Published: 24 Oct 2019, 11:39 am

Over a year after it was enacted, the Road Transport Act-2018 will be enforced from November 1.

In the last one year, officials of the road transport and bridges ministry on multiple occasions said the government had not been able to enforce the law because its rules were not framed yet. The officials still do not have the rules, but are going to enforce the law anyway.

Following widespread student protests for safe roads last year, the parliament passed the act in September, aiming to bring discipline on the roads.

But the government had not issued a gazette putting the law into effect.

Then the Road Transport and Highway Division last Tuesday issued the gazette stating that the law would be enforced from next month, according to its Secretary Nazrul Islam.

Meanwhile, different transport organisations have been demanding amendments to several sections of the law. Their demands include making all offences under the law “bailable”.

There have been reports that the government was going to amend the law, giving into the pressure of transport leaders.

But Nazrul Islam yesterday told The Daily Star that the law would be put into effect without any amendment.

Nazrul said the rules, orders, and directives of the Motor Vehicles Ordinance 1983 will be followed until the new rules are formulated.

The Bangladesh Road Transport Authority submitted a draft of rules for the act in May and the division formed a 10-member committee, led by its Additional Secretary Abdul Malek, to scrutinise the rules.

“I don’t think we will be able to finalise the rules before [November 1]. I think we have been able to complete 50 percent of our job,” he told this correspondent last night.

The Motor Vehicles Ordinance will be cancelled once the new law is put into effect.

THE ACT

Thirty-four years ago, the maximum punishment for causing death by reckless and negligent driving was a jail term of seven years. But in the face of truckers’ protests in 1985, the Ershad government reduced the term of imprisonment to three years by amending the Penal Code.

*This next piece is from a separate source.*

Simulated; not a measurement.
{"formula": "Bi4Ti3O12", "space_group": "Aea2", "property": "Seebeck coefficient against doping and temperature", "of": {"carriers": "holes"}, "method": {"name": "Boltzmann equation at a constant relaxation time, on HSE06's bands with spin–orbit coupling, as our own script fitted them to its levels and r²SCAN's", "program": "The DFT code and BoltzTraP2 26.3.1", "known_error": "In our only tests with gaps over 1 eV in r²SCAN, on three oxides and TiCoSb, whose gaps reach 2.2 eV, it fell short of all 14 measured coefficients, typically by a third."}, "notes": ["BoltzTraP2 interpolated the bands from 150 k-points that symmetry leaves distinct, and misses further points near the edges by about 3 meV.", "Each mass is that of one parabolic band with as many holes and the same conductivity or Seebeck coefficient.", "While one sign of carrier conducts, the coefficient depends on how the relaxation time changes with energy, and not on its length. The second set of values has scattering in proportion to the density of states, which in doped crystals missed measurements by more, nearly always falling short, and sometimes had the wrong sign.", "Doping only moves the Fermi level in the static crystal's bands, which is crude at 10²¹ per cm³. Phonon drag and polarons are left out, and whether the crystal can be so doped or so heated isn't calculated.", "The remaining notes are on the crystal's structure and ground state.", "With spin–orbit coupling a gap in r²SCAN is usually too narrow, so it needn't be nearer the real one than the gap without."], "caution": "Some of these results are doubtful; see the notes after them.", "values": {"net_doping_per_cm3": [1e+18, 1e+19, 1e+20, 1e+21], "seebeck_coefficient_microvolt_per_K": {"300 K": [679, 481, 284, 104], "600 K": [750, 552, 354, 161], "900 K": [788, 589, 391, 195]}, "seebeck_coefficient_with_scattering_by_density_of_states_microvolt_per_K": {"300 K": [643, 445, 248, 62], "600 K": [722, 523, 326, 142], "900 K": [774, 576, 379, 190]}, "seebeck_coefficient_by_axis_microvolt_per_K": {"a": {"300 K": [699, 501, 306, 142], "600 K": [785, 587, 389, 195], "900 K": [812, 614, 415, 215]}, "b": {"300 K": [630, 432, 236, 90], "600 K": [760, 564, 369, 208], "900 K": [884, 688, 492, 316]}, "c": {"300 K": [672, 474, 276, 87], "600 K": [732, 534, 336, 140], "900 K": [771, 573, 375, 179]}}, "conductivity_over_relaxation_time_1e18_per_ohm_m_s": {"300 K": [0.0074, 0.074, 0.73, 6.3], "600 K": [0.0057, 0.057, 0.57, 5.1], "900 K": [0.0047, 0.047, 0.46, 4.3]}, "conductivity_over_relaxation_time_by_axis_1e18_per_ohm_m_s": {"a": {"300 K": [0.0059, 0.059, 0.59, 6.0], "600 K": [0.0059, 0.059, 0.59, 5.9], "900 K": [0.0055, 0.055, 0.55, 5.4]}, "b": {"300 K": [7.3e-05, 0.00072, 0.0067, 0.037], "600 K": [4.6e-05, 0.00046, 0.0045, 0.038], "900 K": [4.7e-05, 0.00048, 0.0047, 0.048]}, "c": {"300 K": [0.016, 0.16, 1.6, 13], "600 K": [0.011, 0.11, 1.1, 9.3], "900 K": [0.0085, 0.085, 0.83, 7.3]}}, "fermi_level_below_the_valence_band_top_eV": {"300 K": [-0.15, -0.09, -0.03, 0.06], "600 K": [-0.35, -0.23, -0.11, 0.03], "900 K": [-0.57, -0.39, -0.21, -0.01]}, "conductivity_mass_in_electron_masses": {"300 K": [3.8, 3.8, 3.9, 4.4], "600 K": [4.9, 4.9, 5.0, 5.6], "900 K": [6.0, 6.0, 6.1, 6.6]}, "seebeck_mass_in_electron_masses": {"300 K": [4.2, 4.2, 4.2, 3.8], "600 K": [3.7, 3.7, 3.6, 3.4], "900 K": [3.3, 3.3, 3.2, 3.1]}, "highest_power_factor_over_relaxation_time_1e10_W_per_m_K2_s": {"300 K": 8.1, "600 K": 13, "900 K": 16}, "doping_at_that_power_factor_per_cm3": {"300 K": 4e+20, "600 K": 8e+20, "900 K": 1e+21}, "seebeck_coefficient_at_that_power_factor_microvolt_per_K": {"300 K": 164, "600 K": 180, "900 K": 195}, "gap_of_these_bands_eV": 3.42}, "structure": {"cell": {"a": 5.425, "b": 33.003, "c": 5.478}, "sites": [["Bi", "8b", 0.0006, 0.0662, 0], ["Bi", "8b", 0.023, 0.2114, 0.0219], ["Ti", "4a", 0, 0, 0.4551], ["Ti", "8b", 0.002, 0.3723, 0.9498], ["O", "8b", 0.0578, 0.1801, 0.4408], ["O", "8b", 0.0701, 0.4416, 0.9042], ["O", "8b", 0.2059, 0.3766, 0.6389], ["O", "8b", 0.2272, 0.11, 0.7009], ["O", "8b", 0.2387, 0.2501, 0.7443], ["O", "8b", 0.2454, 0.0092, 0.1687]], "relaxed_in": "r²SCAN", "starting_structure": "a calculated one from the Materials Project"}, "ground_state": {"method": "r²SCAN", "program": "dft", "energy_above_hull_meV_per_atom": 0, "magnetic_order": "none"}, "notes_on_the_results": {"notes": ["The bands are r²SCAN's, corrected by a fit to HSE06's own levels at 46 k-points. Near the edges the fit misses a point that is left out of it by about 12 meV, on average.", "The bands have a gap of 3.42 eV, against a gap of 2.70 eV in r²SCAN with spin–orbit coupling.", "Within 0.3 eV of their top, the valence bands have maxima at the zone-boundary point k = (0.5, 0.5, 0.5) (one valley, shared by 2 bands), at a point near k = (0.29, 0.81, 0) (2 valleys, 0.11 eV lower), at a point near k = (0, 0, 0.19) (2 valleys, in one spin–orbit branch, 0.15 eV lower), at a point near k = (0, 0.38, 0.18) (2 valleys, in one spin–orbit branch, 0.15 eV lower) and further off at other points. Here k is in the reciprocal axes of the conventional cell. Near the valence band's top the fit misses one of HSE06's own levels by 35 meV, so a valley there may be only the fit's, and the holes' masses and coefficients may be well off. Near the conduction band's bottom the fit misses one of HSE06's own levels by 52 meV. Valleys with a barrier of under 15 meV between them count as one. Where the coupling parts the spins, a valley that is named for a point may lie beside it.", "The values without an axis are for grains of all orientations side by side. It can conduct under 5% as well along b as it does at best, so the coefficient there is of little use.", "The highest power factor is sought among the dopings of 10¹⁷ to 10²¹ per cm³ that give the coefficient the carriers' own sign, and leave the Fermi level within 0.5 eV of the gap. At 900 K it is still rising at one of those limits.", "The remaining notes are on the crystal's structure and ground state.", "The ground state's band edges weren't searched for again with spin–orbit coupling, so its gap with that may be too wide.", "Without spin–orbit coupling, a wide gap in r²SCAN of an oxide of Bi is typically within about 10% of the measured edge of absorption."]}, "run_times": {"this_property": ["r²SCAN+SOC single point with band energies, 8 runs (38 atoms, 36 k-points): from 57 s (bands at 4 k-points) to 2.3 min (bands at 44 k-points) on 16 vCPUs (AMD EPYC), summing to 14 min.", "Gaussian-process model of a hybrid's correction to the bands, 4 runs: 2 to 4 s each on 4 vCPUs (Intel Xeon), summing to 11 s.", "HSE06+SOC single point with band energies, 7 runs (38 atoms, 9 k-points, bands at 6 k-points, light settings): 3.6 to 5.7 min each on 32 vCPUs (AMD EPYC), summing to 31 min.", "BoltzTraP2, band interpolation and Boltzmann transport (38 atoms, 50 bands, 150 irreducible k-points): 9 s on 4 vCPUs (Intel Xeon).", "BoltzTraP2, band interpolation and search for valleys (38 atoms, 50 bands, 150 irreducible k-points): 4 s on 4 vCPUs (Intel Xeon).", "Together these used 21 vCPU-hours."]}}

Anguished over growing incidents of reckless driving, road safety campaigners have long been demanding that the government increase the punishment to at least 10 years for causing death by rash driving.

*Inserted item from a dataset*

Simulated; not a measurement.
{"formula": "RbKS", "space_group": "Pnma", "property": "point defect", "of": {"defect": "interstitial H"}, "method": {"name": "DD-RSH-CAM supercell at one k-point, with the atoms held where r²SCAN+rVV10 left them after a search in PBEsol, and corrected for its size", "program": "VASP 6.6.1, with our DFT code for the band gap and the permittivities, and pydefect 0.10.1 for the correction"}, "notes": ["Charges from +1 to −1 were calculated, in a supercell of 48 atoms whose images lie 12.4 Å apart. There, at one mean-value k-point, away from Γ, VASP relaxed ten defect structures with PBEsol, and then, with r²SCAN+rVV10, the best at each charge that the defect held. A relaxation stops, often at its first step in the second functional, once it is predicted to gain under 4 meV more in the first or 8 meV in the second, and that gain is counted. One that runs out of steps may have up to 50 meV left. The size correction (after Kumagai and Oba) uses a static permittivity of 7.3 to 8.0 by axis.", "VASP then ran DD-RSH-CAM on four of the defect's structures and on the perfect cell, with the atoms held. Those are the states that were stable in r²SCAN or might become so, and the hybrid hasn't tested any other charge. The valence-band top is the perfect cell's highest level, moved by r²SCAN's step from its k-point to the true top, and the gap of 4.7 eV is DD-RSH-CAM's by our DFT code. DD-RSH-CAM's share of exact exchange falls from 100% at short range to 31% at long range, which is the inverse of the crystal's electronic permittivity, and is half way between at 0.4 Å.", "Only its likeliest places were calculated, so a lower one may have been missed. Only the nearest neighbours are listed, so longer bonds may be left out.", "The remaining notes are on the crystal's structure and ground state.", "The gap in r²SCAN+rVV10 is typically 20 to 30% too narrow, by our tests."], "caution": "The crystal's structure or ground state is in some doubt; see the notes after the results.", "structure": {"cell": {"a": 8.135, "b": 4.977, "c": 9.38}, "sites": [["Rb", "4c", 0.0209, 0.25, 0.1821], ["K", "4c", 0.1502, 0.25, 0.576], ["S", "4c", 0.2635, 0.25, 0.8923]], "relaxed_in": "r²SCAN+rVV10", "starting_structure": "a calculated one from the Materials Project"}, "values": {"host_band_gap_eV": 4.72, "stable_charges": [1, -1], "transition_levels": [{"charges": "+1/-1", "above_valence_band_eV": 3.32, "below_conduction_band_eV": 1.41}]}, "ground_state": {"method": "r²SCAN+rVV10", "program": "our DFT code", "energy_above_hull_meV_per_atom": 0, "magnetic_order": "none"}, "notes_on_the_results": {"notes": ["As the Fermi level rises through the gap, the defect's charge goes from +1 to −1. (+1/−1) lies 3.32 eV above the valence-band top and 1.41 eV below the conduction-band bottom. It takes more than one electron at once (negative U), and there the charge 0 lies 0.55 eV higher.", "Counting from the valence-band top, the study from r²SCAN+rVV10's energies, in HSE06's gap of 3.4 eV, has (+1/0) at 1.99 eV; (0/−1) unsettled at 2.71 eV. That puts (+1/0) 1.42 eV below HSE06's conduction-band bottom. That study's energy at a charge of 0 isn't plain r²SCAN's, whose self-interaction tends to spread a carrier. The trapped electron's energy is taken from its orbital, as calculated in the same structure without that carrier.", "At a charge of +1, it has 1 S at 1.36 Å. At a charge of −1, it has 2 K at 2.48 to 2.75 Å and 3 Rb at 2.63 Å.", "With self-interaction taken out, the study in r²SCAN traps an electron 1.42 eV from the conduction-band bottom, at a charge of 0. Methods can differ by half an eV or more on such a carrier, even on one structure.", "The remaining notes are on the crystal's structure and ground state.", "Learned potentials relaxed some other structures of this formula and put them higher, and DFT didn't calculate them, so one may still be lower."], "on_the_method": {"known_error": "This sort of defect wasn't checked systematically, but donors' levels deeper than 0.1 eV were 0.4 eV from measured ones on average, and anion vacancies' 0.2 eV."}}, "run_times": {"this_property": ["Our DFT code, r²SCAN DFPT permittivity and Born charges with their ground state (12 atoms, 54 k-points, further k-points of its own for the field's response): 13 s on 16 vCPUs (AMD EPYC).", "Our DFT code, RPA@r²SCAN dielectric matrix at one q-point with its ground state (12 atoms, 2 k-points, 1,584 empty bands, 150 eV screening cutoff): 61 s on 16 vCPUs (Intel Xeon).", "Our DFT code, DD-RSH-CAM single point (12 atoms, 45 k-points): 78 s on 16 vCPUs (AMD EPYC).", "Our DFT code, r²SCAN single point, 2 runs (12 atoms): 12 s (24 k-points) and 26 s (108 k-points) on 4 vCPUs (AMD EPYC).", "Our DFT code, r²SCAN single point with band energies (12 atoms, 24 k-points, bands at 54 k-points): 8 s on 16 vCPUs (AMD EPYC).", "Our DFT code, r²SCAN single point with band energies (12 atoms, 24 k-points, bands at 4 k-points): 13 s on 4 vCPUs (AMD EPYC).", "Our DFT code, HSE06 single point (12 atoms, 45 k-points): 69 s on 16 vCPUs (AMD EPYC).", "Our DFT code, r²SCAN single point with band energies (12 atoms, 54 k-points, bands at 4 k-points): 10 s on 4 vCPUs (AMD EPYC).", "Our DFT code, r²SCAN DFPT Γ-point phonons, permittivity and Born charges with their ground state (12 atoms, 54 k-points, further k-points of its own for the field's response): 37 s on 16 vCPUs (AMD EPYC).", "pydefect, finite-size charge corrections, 18 runs: 2 to 3 s each on 4 vCPUs (AMD EPYC), summing to 41 s.", "Its runs, timed or not, include those on the perfect crystal, and the semilocal search for the defect's structures."]}}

Following a writ petition that challenged the 1985 amendment, the High Court in a 2014 verdict declared void the amendment that reduced the jail term.

In March 2017, the cabinet approved in principle a proposed legislation titled Road Transport Act. But it gathered dust at the law ministry for more than a year amid opposition of transport owners and workers to some of its provisions.

But the cabinet gave final approval to the draft in August last year amid student agitation for safer roads.

The demonstrations were triggered by the death of two college students in the capital on July 29.

The parliament on September 19 last year passed the act with a maximum punishment of five years’ imprisonment for causing death to a person by reckless driving.

CONTROVERSIES

The act drew strong criticism from road safety campaigners who termed it too lenient.

On the other hand, Bangladesh Road Transport Workers Federation observed a two-day strike on October 28-29 last year demanding changes to the law.

Bangladesh Goods Transport Owners-Workers United Council also observed a strike for three days in Dhaka demanding the same.

Amid this situation, a three-minister committee led by Home Minister Asaduzzaman Khan was formed on February 17 to look into how the act could be implemented.

Khondaker Enayet Ullah, secretary general of Bangladesh Road Transport Owners Association, said they have recommended several amendments after the law was passed.

“The authorities said they will analyse the recommendations after the law comes into effect,” he told The Daily Star.

“We hope the rules would be framed soon.”